What exactly Julie is striving for, though, is the crux of the movie’s moral and, much like Hollywood, the message is muddled. 

We first see Julie in profile as she’s smoking on a veranda in a sleek black dress, the city of Oslo providing a placid background to a restless figure. Then the viewer is told via text that the film will consist of 12 chapters, along with a prologue and an epilogue. 

This novelistic touch and the occasional voiceover narration adds a bit of context but the acting and visuals, conveying much the same detail, render these devices redundant. Some narration is even repeated in dialogue. Perhaps a texture of irony is the intent behind these stylistic choices but it’s neither convincing nor consistent. 

The more obvious explanation is that the filmmakers wanted, in their bid for a culturally significant story, to align with Class A literature, like the play “Who’s Afraid of Virginia Woolf,” a poster for which is seen prominently in several scenes.  If so, it’s another miss.

The problem with “The Worst Person in the World” is that disaffection doesn’t make for the most compelling of character traits, especially without the interiority of a novel, and indecision cannot propel a plot. In such movies as Michelangelo Antonioni’s “Red Desert” and “La Notte,” the director and actresses Monica Vitti and Jeanne Moreau were able to make lovelorn indecisiveness riveting and ennui mysterious, but it was the camera that really told the story, as it were, by foregrounding post-war isolation and industrial dehumanization. 
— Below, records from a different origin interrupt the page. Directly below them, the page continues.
LDA predicts that CsCuF<sub>3</sub> [P4/mbm, tetragonal] has a N(E) within ~0.2 eV of E<sub>F</sub> of 0.231 states/eV per atom and a largest atomic spin magnetic moment of 0.001 Bohr magnetons.
PBEsol+SOC gives FeCoPt (110) [I4mm, tetragonal] (3.8 Å thick) a N(E) within ~0.2 eV of E<sub>F</sub> of 1.221 states/eV per atom, a largest atomic spin magnetic moment of 2.999 Bohr magnetons and a max. abs. orbital moment on a single atom of 0.096 Bohr magnetons.
MS-PBEl gives Ca<sub>2</sub>In<sub>3</sub> (100) [Fdd2, orthorhombic] (8.1 Å thick) a N(E) within ~0.2 eV of E<sub>F</sub> of 0.574 states/eV per atom.
vdW-DF3-opt1 predicts that CaPdGa<sub>2</sub>Ge [I4mm, tetragonal] has a N(E) within ~0.2 eV of E<sub>F</sub> of 0.329 states/eV per atom.
SOGGA predicts that YTiIr<sub>2</sub>Al (100) [I-4m2, tetragonal] (4.0 Å thick) (remark: doubtful) has a N(E) within ~0.2 eV of E<sub>F</sub> of 0.764 states/eV per atom.
HSEsol predicts that Ba<sub>3</sub>Ti<sub>2</sub>O<sub>6</sub> (101) [I4/mmm, tetragonal] (3.9 Å thick) has a N(E) within ~0.2 eV of E<sub>F</sub> of 0.574 states/eV per atom.
GGA-PBEsol predicts that a (110) film of NbO (about 10 Å thick) has a N(E) within ~0.2 eV of E<sub>F</sub> of 0.600 states/eV per atom.
GGA-PBEsol gives Sr<sub>2</sub>Pt<sub>2</sub>In (010) [C2/c, monoclinic] (5.9 Å thick) a N(E) within ~0.2 eV of E<sub>F</sub> of 0.540 states/eV per atom.
r²SCAN predicts that Sc<sub>5</sub>Ru<sub>4</sub>Au (110) [P4/mmm, tetragonal] (6.8 Å thick) has a N(E) within ~0.2 eV of E<sub>F</sub> of 0.957 states/eV per atom.
optPBE-vdW gives CeOBiS<sub>2</sub> [P4/nmm, tetragonal] a N(E) within ~0.2 eV of E<sub>F</sub> of 2.008 states/eV per atom, a near-E<sub>F</sub> spin polarization of 85.80 % and a largest atomic spin magnetic moment of 0.680 Bohr magnetons.
HSE predicts that a (010)-oriented slab of Bi<sub>2</sub>InSbTe<sub>6</sub> (ca. 10 Å thick, in the ordered crystal's own setting) has a N(E) within ~0.2 eV of E<sub>F</sub> of 0.468 states/eV per atom.
r2SCAN+rVV10 predicts that Zr2CrZn [P4/mmm] has a N(E) within ~0.2 eV of E<sub>F</sub> of 1.048 states/eV per atom and a mean Fermi velocity ⟨v<sub>F</sub>⟩ of 2.996 10⁵ m/s.
HSEsol predicts that ZrRhAs (10-10) [P-62m, hexagonal] (22.9 Å thick) (remark: doubtful: the cell's symmetry or starting geometry may have kept it from a lower structure) has a N(E) within ~0.2 eV of E<sub>F</sub> of 0.341 states/eV per atom.
HISS predicts that the (100) surface of SrLa2Sn2 [P4/mbm] (13.5 Å film) has a N(E) within ~0.2 eV of E<sub>F</sub> of 0.428 states/eV per atom.
GGA-PBEsol predicts that Au<sub>4</sub>Cu<sub>4</sub>Sn (001) [I4/m, tetragonal] (6.5 Å thick) (remark: doubtful) has a N(E) within ~0.2 eV of E<sub>F</sub> of 0.422 states/eV per atom.
GGA-PBEsol gives LaMn<sub>3</sub>Ge<sub>2</sub> (10-10) [P6<sub>3</sub>/mmc, hexagonal] (3.5 Å thick) a N(E) within ~0.2 eV of E<sub>F</sub> of 1.175 states/eV per atom, a near-E<sub>F</sub> spin polarization of -26.22 % and a largest atomic spin magnetic moment of 3.719 Bohr magnetons.
HSE gives a (111)-oriented slab of Cr<sub>2</sub>Pt<sub>6</sub>B (film thickness ~14 Å, plane indexed on the ordered lattice, W replacing the outermost Cr atoms) a N(E) within ~0.2 eV of E<sub>F</sub> of 0.339 states/eV per atom, a near-E<sub>F</sub> spin polarization of 53.04 % and a largest atomic spin magnetic moment of 3.865 Bohr magnetons.
HSE predicts that LuWO<sub>4</sub> (010) [P2/c, monoclinic] (5.5 Å thick) has a N(E) within ~0.2 eV of E<sub>F</sub> of 0.347 states/eV per atom.
r2SCAN+rVV10 gives TiV<sub>3</sub> (001) [Cmcm, orthorhombic] (4.2 Å thick) a N(E) within ~0.2 eV of E<sub>F</sub> of 1.046 states/eV per atom.
GGA-PBEsol predicts that La<sub>2</sub>Rh<sub>2</sub>Pd (100) [Immm, orthorhombic] (6.9 Å thick) has a N(E) within ~0.2 eV of E<sub>F</sub> of 0.824 states/eV per atom.
HSE predicts that Nb<sub>2</sub>Co<sub>2</sub>In (100) [P4/mbm, tetragonal] (3.5 Å thick) has a N(E) within ~0.2 eV of E<sub>F</sub> of 0.495 states/eV per atom, a near-E<sub>F</sub> spin polarization of 45.65 % and a largest atomic spin magnetic moment of 1.903 Bohr magnetons.
LDA gives a sheet of FeNiTe [P-3m1] (1 layer) a N(E) within ~0.2 eV of E<sub>F</sub> of 0.722 states/eV per atom, a near-E<sub>F</sub> spin polarization of -16.34 %, a largest atomic spin magnetic moment of 2.163 Bohr magnetons, a spin-orbit-induced magnetic anisotropy energy (positive for an easy axis) of -0.020 meV atom⁻¹, an E<sub>MCA</sub>/A of the film (> 0 for easy axis) of -0.146 mJ/m² and an element-resolved orbital moment for the most magnetic element of 0.051 Bohr magnetons.
GGA-PBEsol predicts that CaMgGa<sub>2</sub>Al (100) [I-4m2, tetragonal] (6.4 Å thick) has a N(E) within ~0.2 eV of E<sub>F</sub> of 0.681 states/eV per atom.
r²SCAN gives Hf<sub>2</sub>VN<sub>3</sub> (10-10) [P-3m1, trigonal] (10.8 Å thick) (remark: doubtful) a N(E) within ~0.2 eV of E<sub>F</sub> of 0.431 states/eV per atom.
AM05 gives CaRuAsF (101) [P4/nmm, tetragonal] (10.8 Å thick) a N(E) within ~0.2 eV of E<sub>F</sub> of 0.314 states/eV per atom.
HSE predicts that the (10-10) surface of Sc3IrRh2Sn3 [P-62m] (12.8 Å film) has a N(E) within ~0.2 eV of E<sub>F</sub> of 0.537 states/eV per atom.
HSE03 gives a (110)-oriented slab of ZrNi<sub>2</sub>Ga (film thickness ~8 Å) a N(E) within ~0.2 eV of E<sub>F</sub> of 0.421 states/eV per atom.
HSE gives Pt<sub>3</sub>Zn<sub>2</sub> (110) [P4/mmm, tetragonal] (4.0 Å thick) a N(E) within ~0.2 eV of E<sub>F</sub> of 0.357 states/eV per atom.
GGA-PBEsol gives Cu<sub>5</sub>Al (10-10) [P-62m, hexagonal] (7.6 Å thick) a N(E) within ~0.2 eV of E<sub>F</sub> of 0.339 states/eV per atom.
LDA gives the (101) surface of CaY2Zn2 [P4/mbm] (11.8 Å film) a N(E) within ~0.2 eV of E<sub>F</sub> of 1.259 states/eV per atom.
GGA-PBEsol predicts that LiMoOsAl (110) [F-43m, cubic] (4.3 Å thick) has a N(E) within ~0.2 eV of E<sub>F</sub> of 1.004 states/eV per atom.
GGA-PBEsol predicts that Ru₄IrNiAl₄ (110) [No. 99] (slab thickness = 8.3 Å) has a N(E) within ~0.2 eV of E<sub>F</sub> of 0.989 states/eV per atom.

Simulation summary

Q: What does DFT-PBEsol give for TiRuCN (P3m1) (same cell size and shape as TiNbCN)?
A: The mean nearest-neighbour (NN) spacing is 2.037 Å and the average Ru-site bond length (6 nearest neighbors) is 2.232 Å.

Q: What does PBE+SOC give for rock salt cesium bromide (Fm-3m) (remark: doubtful)?
A: The hole effective mass (harmonic mean over directions) is 1.363 m_e.

Q: What does DFT-PBE give for bcc tantalum metal?
A: The cell volume per atom is 18.3 Å3/atom.
In the lab, Ta (Im-3m) shows a volume of 18.06 Å³/atom (diffraction).

Q: What does DFT-PBEsol give for zirconium dialuminide (P6/mmm) (remark: doubtful)?
A: The mean density of states in a window of roughly ±0.2 eV centred on E_F is 0.399 states/eV per atom.

Q: What does DFT-r2SCAN give for Mo3Ni (Pm-3m)?
A: The compression modulus is 255 GPa.

Q: What does DFT-PBE give for AuCu3-type ScGa3?
A: The cell volume per atom is 17.5 Å3/atom.
In the lab, it shows a volume of 17.17 Å³/atom (diffraction).

Q: What does DFT (LDA) give for VNbC (I-4m2) (same cell size and shape as VMoC)?
A: The mean density of states in a window of roughly ±0.2 eV centred on E_F is 0.834 states/eV per atom.

Q: What does DFT-PBEsol give for KI (Fm-3m) (at 3 GPa)?
A: The compression modulus is 26 GPa.
In the lab, KI (Fm-3m) at ambient pressure shows a bulk modulus of 11.7 GPa.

{"formula": "non-crystalline InGaZnO4", "case": "O atom (bonded to 2 In and 2 Zn; 3.37 Å from the defect) at an O vacancy (charge +2; the missing O was bonded to 2 In and 1 Zn; nearest metals Zn at 2.0 Å, In at 2.1 Å, In at 2.3 Å, Zn at 2.7 Å and Zn at 3.1 Å)", "xc": "LAK on r2SCAN geometries", "remark": "such values missed their lab check; a learned potential made the glass", "electric quadrupole coupling constant C_Q of the O-17 nucleus [MHz]": 3.08}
DFT results

Compound & Symmetry & System & Functional & Remark & Result \\
\hline
orthorhombic SrCa$_{2}$B$_{12}$O$_{21}$ & Pmn2$_{1}$, #31 & - & r²SCAN & - & G 126 GPa; Young modulus 295 GPa \\
Pt3Ga2Si4 & P4/mbm & (113) surface & r²SCAN & - & surface energy per unit area 1.16 J m⁻² \\
monoclinic TaWB$_{2}$(211) slab & C2/m, #12 & - & r²SCAN & - & adsorption energy of intact N$_{2}$ (r²SCAN) -0.77 eV \\
hexagonal Zr$_{2}$GeN & P6$_{3}$/mmc, #194 & face: (0 0 1), rich: N & r²SCAN & - & minimum surface energy among (001) terminations at the N-rich end of the chemical potential range 1.65 J m⁻²; (001) work function (most stable termination, N-rich limit) 5.21 eV \\
monoclinic Sr$_{3}$W$_{2}$O$_{9}$ & C2/c, #15 & - & HSE06 & - & calculated E$_{gap}$ 4.45 eV \\
orthorhombic FeTi$_{3}$TaO$_{10}$ & Imma, #74 & - & HSE06 & - & calculated direct band gap 2.22 eV; mass per unit volume 5.07 g/cm3; energy above the convex hull of competing phases 31 meV/atom \\
tetragonal KTl$_{4}$In$_{5}$Se$_{10}$(101) slab & I4/mcm, #140 & - & r2SCAN+rVV10 & - & surface energy per unit area 0.40 J m⁻² \\
tetragonal Mg$_{3}$Rh$_{6}$Ga$_{2}$Bi & I4/mmm, #139 & - & r²SCAN & - & enthalpy of formation -0.54 eV atom⁻¹ \\
monoclinic MnTi$_{2}$O$_{6}$ & P2$_{1}$/c, #14 & temperature: 1500, phases: crystal & r²SCAN & - & AIMD crystal volume at 1500 K 10.43 Å³ per atom \\
trigonal Ti$_{2}$NbBC$_{2}$O & P$\bar{3}$m1, #164 & - & r²SCAN & - & enthalpy of formation -1.36 eV atom⁻¹ \\
trigonal Sr$_{2}$ThAs$_{2}$Se & P$\bar{3}$m1, #164 & - & HSE06 & - & calculated E$_{gap}$ 1.20 eV \\
orthorhombic RbTcO$_{4}$ & Pbcn, #60 & - & HSE06 & - & calculated E$_{gap}$ 4.92 eV \\
orthorhombic Li$_{3}$Zn$_{2}$Be$_{2}$Al$_{3}$S$_{10}$ & Pna2$_{1}$, #33 & - & r2SCAN, without spin-orbit coupling, over all directions & - & CBM effective mass 0.42 m_0 \\
hexagonal Lu$_{2}$HfCO$_{2}$(10$\bar{1}$0) slab & P6$_{3}$/mmc, #194 & - & r²SCAN & - & surface energy per unit area 1.49 J m⁻² \\
trigonal Hf$_{4}$Sb$_{2}$N$_{3}$ & P$\bar{3}$m1, #164 & - & r²SCAN & - & enthalpy of formation -1.32 eV atom⁻¹ \\
Tl2Ir2O7 & P3121 & neutral O vacancy, O-rich & r²SCAN & - & ΔE$_{f}$ 1.92 eV \\
monoclinic Rb$_{8}$AuMo$_{8}$Sb$_{7}$O$_{48}$(111) slab & C2, #5 & - & r²SCAN & may be polar & surface energy per unit area 0.76 J m⁻² \\
triclinic LuBi$_{3}$O$_{6}$ & P$\bar{1}$, #2 & - & r2SCAN+U & - & B$_{0}$ 33 GPa \\
monoclinic In$_{23}$MoSe$_{30}$S$_{6}$ & Cm, #8 & - & r2SCAN+rVV10 & - & magnetic moment 0.00 μB/atom \\
monoclinic Ni$_{5}$Pd$_{7}$(40$\bar{3}$) slab & C2/m, #12 & - & r²SCAN & - & workfunction 4.68 eV \\
β-NaAlO$_{2}$ & - & - & r²SCAN & - & average volume per atom 12.3 Å³ per atom \\
orthorhombic ZnBeSe$_{2}$ & Pmc2$_{1}$, #26 & - & r²SCAN & - & G 40 GPa; Young modulus 101 GPa \\
trigonal Na$_{2}$Th$_{2}$In$_{2}$N & P$\bar{3}$m1, #164 & - & r2SCAN+rVV10 & - & mass per unit volume 6.61 g/cm3; E$_{coh}$ 4.11 eV atom⁻¹; DOS at E$_{F}$ 0.705 per eV per atom \\
PbBe2BPO7 & Pc & - & r²SCAN & - & B$_{0}$ 77 GPa \\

The cinematography of “Worst Person,” on the other hand, could be called bland at best, uninformative and imitative at worst. One scene has Julie running through city streets while everyone else is frozen in mid-motion — a TikTok trend as character development. 

With an episodic structure, a flighty lead character, and uninteresting visuals, what’s left? Not much beyond the sporadic reference to the #MeToo movement and ideas of pending ecological disaster. 

A few times, the central love story between Julie and Askel, her somewhat older boyfriend with whom she breaks up, does set off dramatic and thematic sparks. But in many ways it feels like the filmmakers take the easy route, resorting to the age-old shortcut of illness to hasten maturity.  

By the time the portentously titled final chapter arrives, I had long since given up on whether Julie would ever find some purpose or path for her life. Yet I never imagined the movie would end as pointlessly as it does. It’s not “The Worst Movie in the World,” but it left me longing for some real drama.